Friday, February 10, 2006

"Cookie Monster singing"?

It's not what you think. Whatever you thought it was. This is a couple of weeks old but I just had to post it.

That's Good Enough for Me
Cookie Monsters of death-metal music

While the extreme branch of heavy-metal music known as death metal is defined in part by often-vile lyrics about violence, catastrophic destruction, nihilism, anarchy and paranoia, its singing style is associated with a beloved goggle-eyed, fuzzy blue puppet.

Death-metal vocalizing is also known as Cookie Monster singing, if not in tribute to, at least in acknowledgment of, the "Sesame Street" puppet that blurts in a guttural growl, his words discharged so rapidly that they tend to collide with each other.

All this was news to people at Sesame Workshop, the nonprofit organization behind "Sesame Street." . . . "It's a whole new thing to me," said Frank Oz, who originated the voice of the Cookie Monster. "I've never heard of it."

Most death-metal vocalists don't seem to mind the term. "We think it's funny," said Angela Gussow, lead singer for the Swedish band Arch Enemy and one of the few female death-metal vocalists. "We take ourselves too seriously."

. . . But while the vocals in early death metal are low, raspy and aggressive, not unlike the vocals by, say, Lemmy Kilmister of Motörhead, that extreme degree of Cookieness is missing.

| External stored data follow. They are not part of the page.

## Ga$_{2}$GeS (Pna2$_{1}$)
the study of doping limits (r²SCAN, against HSE06's band edges) results
E$_{F}$ − E$_{V}$ at the p-type doping limit: 0.17 eV
upper limit of the Fermi level under n-type doping, measured down from the CBM: 0.43 eV
larger of the n-type and p-type doping limits: 0.43 eV

## Mg$_{2}$Ge$_{3}$O$_{8}$ (P4$_{3}$32)
the study of doping limits (r²SCAN, against HSE06's band edges) results
E$_{F}$ − E$_{V}$ at the p-type doping limit: 2.45 eV
upper limit of the Fermi level under n-type doping, measured down from the CBM: 0.53 eV

## In$_{4}$SeS$_{5}$ (Imma)
the study of doping limits (r²SCAN, against HSE06's band edges) results
E$_{F}$ − E$_{V}$ at the p-type doping limit: 0.59 eV
upper limit of the Fermi level under n-type doping, measured down from the CBM: -0.41 eV
larger of the n-type and p-type doping limits: 0.59 eV

## Bi$_{3}$SbS$_{6}$ (P2$_{1}$/m)
the study of doping limits (r²SCAN+rVV10, against HSE06's band edges) results
E$_{F}$ − E$_{V}$ at the p-type doping limit: 0.55 eV

## AgZn2InTe4 (I-4)
the study of doping limits (r²SCAN+rVV10, against HSE06's band edges) results
E$_{F}$ − E$_{V}$ at the p-type doping limit: 0.26 eV
upper limit of the Fermi level under n-type doping, measured down from the CBM: 0.33 eV

## LaHf$_{3}$N$_{5}$ (Cmcm)
the study of doping limits (r²SCAN, against HSE06's band edges) results
E$_{F}$ − E$_{V}$ at the p-type doping limit: 0.91 eV
upper limit of the Fermi level under n-type doping, measured down from the CBM: -1.79 eV

## BiGaO$_{3}$ (R3c)
the study of doping limits (r²SCAN, against HSE06's band edges) results
E$_{F}$ − E$_{V}$ at the p-type doping limit: 1.01 eV
upper limit of the Fermi level under n-type doping, measured down from the CBM: 1.45 eV

## Ba$_{3}$P$_{14}$ (P2$_{1}$/c)
the study of doping limits (r²SCAN+rVV10, against HSE06's band edges) results
E$_{F}$ − E$_{V}$ at the p-type doping limit: 0.05 eV

## Sc$_{2}$MoO$_{6}$ (P321)
the study of doping limits (r²SCAN, against HSE06's band edges) results
E$_{F}$ − E$_{V}$ at the p-type doping limit: 2.36 eV
upper limit of the Fermi level under n-type doping, measured down from the CBM: 0.05 eV

## CuTaO3 (R-3c)
the study of doping limits (r²SCAN, against HSE06's band edges) results
E$_{F}$ − E$_{V}$ at the p-type doping limit: 0.44 eV
upper limit of the Fermi level under n-type doping, measured down from the CBM: 1.729 eV

## Zn$_{2}$Si$_{2}$AsP$_{3}$ (C2)
the study of doping limits (r²SCAN, against HSE06's band edges) results
E$_{F}$ − E$_{V}$ at the p-type doping limit: -0.09 eV
upper limit of the Fermi level under n-type doping, measured down from the CBM: 0.128 eV

## Sr$_{3}$Ga$_{2}$N$_{4}$ (C2/c)
the study of doping limits (r²SCAN, against HSE06's band edges) results
E$_{F}$ − E$_{V}$ at the p-type doping limit: 0.58 eV
upper limit of the Fermi level under n-type doping, measured down from the CBM: 0.56 eV
lower of the n-type and p-type doping limits: 0.56 eV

DFT results

| crystal | space group | case | theory | remark | result |
|---|---|---|---|---|---|
| beta-Si3N4 | P63/m | neutral point defect V_Si, supercell of 28 atoms | LDA | doubtful: the moment doesn't fit the electron count, so bands are partly filled on this k-mesh | net spin magnetisation per cell 1.778 μ_B; maximum local spin moment 0.581 μ_B |
| LiOH | - | neutral point defect V_Li in a sheet, 24-atom cell, chemical potentials of the pure elements | MACE-MPA-0 (machine-learned potential) | - | defect formation enthalpy ΔH_f 4.19 eV |
| Mn3ZnF8 | P2/m | - | SevenNet-0 (machine-learned potential) | - | compression modulus 82 GPa |
| InAlBi2 | R-3m | - | PBE | - | V/N 29.2 A^3/atom |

We ran r2SCAN meta-GGA on Co4NiPt2Cu5 (Pmm2, no. 25) (remark: doubtful: it includes the strain energy of another functional's geometry) and found that its mixing enthalpy with respect to Pmm2 Co4Ni3Cu5 and Pmm2 Co4Pt3Cu5 is -11.10 meV atom⁻¹.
r2SCAN+rVV10 run on Hf(NEt2)4 adsorbed on dried amorphous SiO2, with strained, exposed Si and 1.4 free OH per nm², associative (non-dissociative) adsorption at 0.34 nm⁻² (remark: one small patch, and a learned potential made the glass; the surface is metastable, as it has a lower form; at best metastable, as a reacted form is lower in r2SCAN+rVV10) finished: E_def(surface) = 1.83 eV, molecular deformation energy on adsorption = 1.57 eV, adsorbate-surface interaction energy relative to the deformed fragments = -5.04 eV, nonlocal dispersion contribution to the adsorption energy = -0.90 eV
Simulation summary

AsBi3P2 (space group Cm) was studied in r2SCAN+D3(BJ) (remark: doubtful: the cell and its end members may not have kept one structure), where its energy relative to the composition-weighted average of AsP5 and AsBi5 in their Cm forms equals 45.25 meV/atom.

First-principles data

monoclinic Ti2TaMo6(010) surface (#12) (19.8 Å film) was studied in r²SCAN+SOC, where its vacuum work function equals 4.70 eV.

Computed values

Calculations on SnGeS2Se2 [Cm] with PBEsol+D3(BJ) (remark: doubtful: it includes the strain energy of another functional's geometry) yield a formation energy of -0.35 eV/atom.

With SevenNet-l3i5 (machine-learned potential), we obtain for MgTiIrPt [No. 119] a formation energy of -0.83 eV/atom.

Calculations on CrNi$_{2}$ [No. 139] with BLYP (remark: doubtful: it includes the strain energy of another functional's geometry) yield a formation energy of 0.06 eV/atom.

With r2SCAN+SOC, we obtain for NaHgSe [No. 12] (remark: doubtful: it includes the strain energy of another functional's geometry) a formation energy of -0.72 eV/atom.

Calculations on a nanosheet of Zr$_{2}$TaS$_{6}$ [No. 12] (1L) with DFT-r2SCAN (remark: doubtful: it includes the strain energy of another functional's geometry) yield a formation energy of -1.57 eV/atom.

With PET-MAD-S 1.6 (machine-learned potential), we obtain for Ga$_{2}$Al$_{3}$As$_{4}$Sb [No. 44] a formation energy of -0.47 eV/atom.

With MACE-MPA-0 (machine-learned potential), we obtain for Co3Pd4Ni [P-6m2] a formation energy of 0.08 eV/atom.

With r2SCAN+D3(BJ)+SOC, we obtain for Cs$_{2}$ZnSnTe$_{4}$ [No. 121] a formation energy of -0.79 eV/atom.

Calculations on NiBiSe [No. 198] with DFT-r2SCAN yield a formation energy of -0.25 eV/atom.

With PET-MAD-S 1.6 (machine-learned potential), we obtain for VMo$_{4}$ [No. 12] a formation energy of -0.09 eV/atom.

Calculations on ScAsS$_{4}$ [No. 2] with PET-OMAD-S+D3(BJ) (machine-learned potential) yield a formation energy of -0.88 eV/atom.

Calculations on Ba2CuNi3P8 [P-4m2] with DFT (LDA) (remark: doubtful: it includes the strain energy of another functional's geometry) yield a formation energy of -0.69 eV/atom.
formula	system	functional	remark	quadrupole coupling eQVzz/h of ⁴³Ca [MHz]	field-gradient asymmetry η	net spin on the atom (in its Voronoi cell) [electrons]	net s spin on the atom (in its PAW sphere) [electrons]	net d spin on the atom (in its PAW sphere) [electrons]
c-indium oxide	point defect Ca_In, charge 0, spin 1/2, on the In site with 6 O at a mean 2.18 Å, about C1 symmetry, nucleus: Ca with 6 O at 2.27 to 2.42 Å, part of the defect, 2.42 Å from the atom with the most spin	HSE	a lower, rearranged state exists	-4.22	0.32	-0.002	-0.001	-0.002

First-principles data

Task: estimate the rev-vdW-DF2//r2SCAN+rVV10 result for the etch step (*O)3Si(OH) + HF(g) + HF(g) → (*O)2SiF(OH) + *OH + HF(g) (HF breaking the Si-O back bond, with a second HF as the proton's relay) on hydroxylated (101) surface of α-cristobalite SiO2 with 4.9 single silanol groups nm⁻² (1.63 nm² surface cell) (remark: not checked against measurements).
Answer: total binding energy of the two co-adsorbed molecules before reaction (negative if bound) -1.24 eV, reaction energy at infinite separation of both reactants and products 0.14 eV, overall reaction energy at the most favorable site found, separated reactants to separated products -0.34 eV and reaction energy with products still adsorbed, relative to the separated reactants -0.43 eV

Q: What does HSE06-D3(BJ)//r2SCAN+rVV10 with a ωB97M-V cluster correction give for the etch step (*Si)(*SiH)2SiH + HF(g) + H2O(g) → (*Si)(*SiH)2SiF + H2(g) + H2O(g) (HF replacing H, with H2O as the proton's relay) on Si(110), with one H on each top Si atom (1.25 nm² cell) (remark: not checked against measurements)?
A: The total binding energy of the two coadsorbed reactants relative to the free molecules and surface (negative if bound) is -0.64 eV, the energy of reaction for infinitely separated reactants and products is -0.94 eV, the relative energy of the adsorbed product state (separated reactants = 0) is -1.21 eV and the E_des (both gaseous products together) is 0.28 eV.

Crystal & Space group & Method & Result & lab value \\
\hline
defect chalcopyrite CdIn2Se4 & I-4 & HSE & theoretical direct band gap 1.85 eV & smallest direct gap = 1.49 eV (β, absorption edge) \\
Sr$_{3}$Al$_{2}$O$_{6}$ & No. 139 & HSE & theoretical direct band gap 3.90 eV; density ρ 4.85 g/cc; energy above the convex hull of competing phases 56 meV atom⁻¹ & Sr3Al2O6 (Pa-3): band gap = 6.3 eV \\
ZnAlON & No. 31 & r²SCAN+rVV10 & theoretical direct band gap 2.69 eV & - \\
Li$_{2}$ZnSnTe$_{4}$ & No. 121 & HSE & theoretical direct band gap 1.39 eV & - \\
Sn$_{6}$SiO$_{8}$ & No. 216 & HSE & theoretical direct band gap 2.56 eV & - \\
Pb$_{3}$P$_{4}$O$_{13}$ & No. 2 & HSE & theoretical direct band gap 5.49 eV; theoretical band-gap energy (incl. SOC) 4.99 eV; density ρ 5.56 g/cc; energy above the convex hull of competing phases 3 meV atom⁻¹ & - \\
CuAlGeSe$_{4}$ & No. 82 & HSE & theoretical direct band gap 2.09 eV; theoretical band-gap energy (incl. SOC) 1.94 eV & CuAlGeSe4 (tetragonal): band gap = 2.25 eV \\
MgZn3Se4 & P-43m & HSE & theoretical direct band gap 2.64 eV; theoretical band-gap energy (incl. SOC) 2.50 eV & - \\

Formula & Symmetry & System & Theory & Result \\
\hline
CoSn(BO3)2 & R-3 & (01-12) slab, top layer half a plane of B2O2, then 2 O & r²SCAN+U & vertical relaxation of surface oxygen (negative towards the centre of the slab) -0.16 angstrom; vertical relaxation of surface boron (negative towards the centre of the slab) -0.57 angstrom \\
Ba2Si5N8 & Pmn21 & (100) slab, top layer half a plane of Si2N4, then Ba2Si3N4 & DFT (r2SCAN) & vertical relaxation of surface silicon (negative towards the centre of the slab) -0.28 angstrom \\
Dy2MgGe2 & P4/mbm & (110) slab, top layer half a plane of Mg, then Dy & DFT (r2SCAN) & vertical relaxation of surface magnesium (negative towards the centre of the slab) -0.10 angstrom \\
Sc4AsS3 & I4/mmm & (100) slab, top layer Sc4AsS3, then Sc4AsS3 & DFT (r2SCAN) & vertical relaxation of surface scandium (negative towards the centre of the slab) -0.20 angstrom; vertical relaxation of surface arsenic (negative towards the centre of the slab) 0.29 angstrom; vertical relaxation of surface sulfur (negative towards the centre of the slab) 0.05 angstrom \\
β-TeO2 & - & (021) slab, top layer O, then Te & r²SCAN+rVV10 & vertical relaxation of surface oxygen (negative towards the centre of the slab) 0.04 angstrom \\
MgMo2O7 & P21/c & (11-2) slab, top layer O (out of 3 O), then O (out of MoO2), half a plane of O, O, MoO (out of MoO2), MoO, 2 O (out of 3 O) and MgO & DFT (r2SCAN) & vertical relaxation of surface oxygen (negative towards the centre of the slab) -0.05 angstrom \\
NaAuIn2 & Cmcm & (010) slab, top layer Na, then 2 In & DFT (r2SCAN) & vertical relaxation of surface sodium (negative towards the centre of the slab) 0.01 angstrom \\
Sr2Cu2CoO2S2 & I4/mmm & (001) slab, top layer half a plane of Cu, then S & DFT (r2SCAN) & vertical relaxation of surface copper (negative towards the centre of the slab) -0.57 angstrom \\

{"compound": "gas-phase reaction AlMe2(OiPr) + H2O → AlMe2(OH) + iPrOH", "method": "transition-state theory on CCSD(T)//PBE0-D3(BJ)", "remark": "not checked against measurements; the saddle lies below the separated products; the reactants first form a complex; the barrier from the reactants' complex may be much higher", "log10 of the rate per molecule in s⁻¹ under 100 Pa of the co-reactant (300 °C)": 6.5, "log10 of the rate per molecule in s⁻¹ under 100 Pa of the co-reactant (400 °C)": 5.9}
Computed values

At the r2SCAN level, thallium(I) hexafluoroarsenate (TlAsF6) in R-3m shows a ρ of 5.251 g/cm3, a mean nearest-neighbour distance of 1.895 angstrom, a lattice constant a of 7.576 angstrom, a unit cell dimension c of 7.507 angstrom and a mean distance d_avg of the 6 nearest atoms from the As site of 1.742 angstrom.
At the r2SCAN level, In3BAs3Sb in Pm shows a ρ of 5.598 g/cm3, a mean nearest-neighbour distance of 2.407 angstrom, a lattice constant a of 7.286 angstrom, a lattice constant b of 4.138 angstrom, a unit cell dimension c of 7.349 angstrom and a β angle of the conventional unit cell of 110.1 degrees.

To be a true Cookie Monster vocal, said Mr. Conner, who signed some of the subgenre's biggest bands, including Sepultura and Fear Factory, "it's got to be really, really guttural. It should sound like they're gargling glass."

. . . The term also signifies a level of incomprehensibility of the lyrics, which in most cases is absolute. Given the subject matter, that's probably for the best. Carcass, a band featuring vocalist Jeff Walker, sings in graphic detail of disembowelment and the mechanics of the autopsy. Bloody annihilation is another popular theme among the groups. For most death-metal bands, the gorier the better, and few gruesome details are spared.

"If you want to make music that's terrifying, you have to sing about ripping people's heads off," Mr. Conner of Roadrunner Records told me. "Singing about puppies and kittens isn't too cool."

Can't you hear the producer? "I'm just not getting enough cookie." "It's not cookie enough." "I need more COOKIEEEEEEE!!!"

I also would have given anything to have seen "Motörhead" in a print copy of the WSJ . . . and I love the fact that Motörhead is a reference point for an even more obscure type of music. Am I that old??? (Answer: Yes.)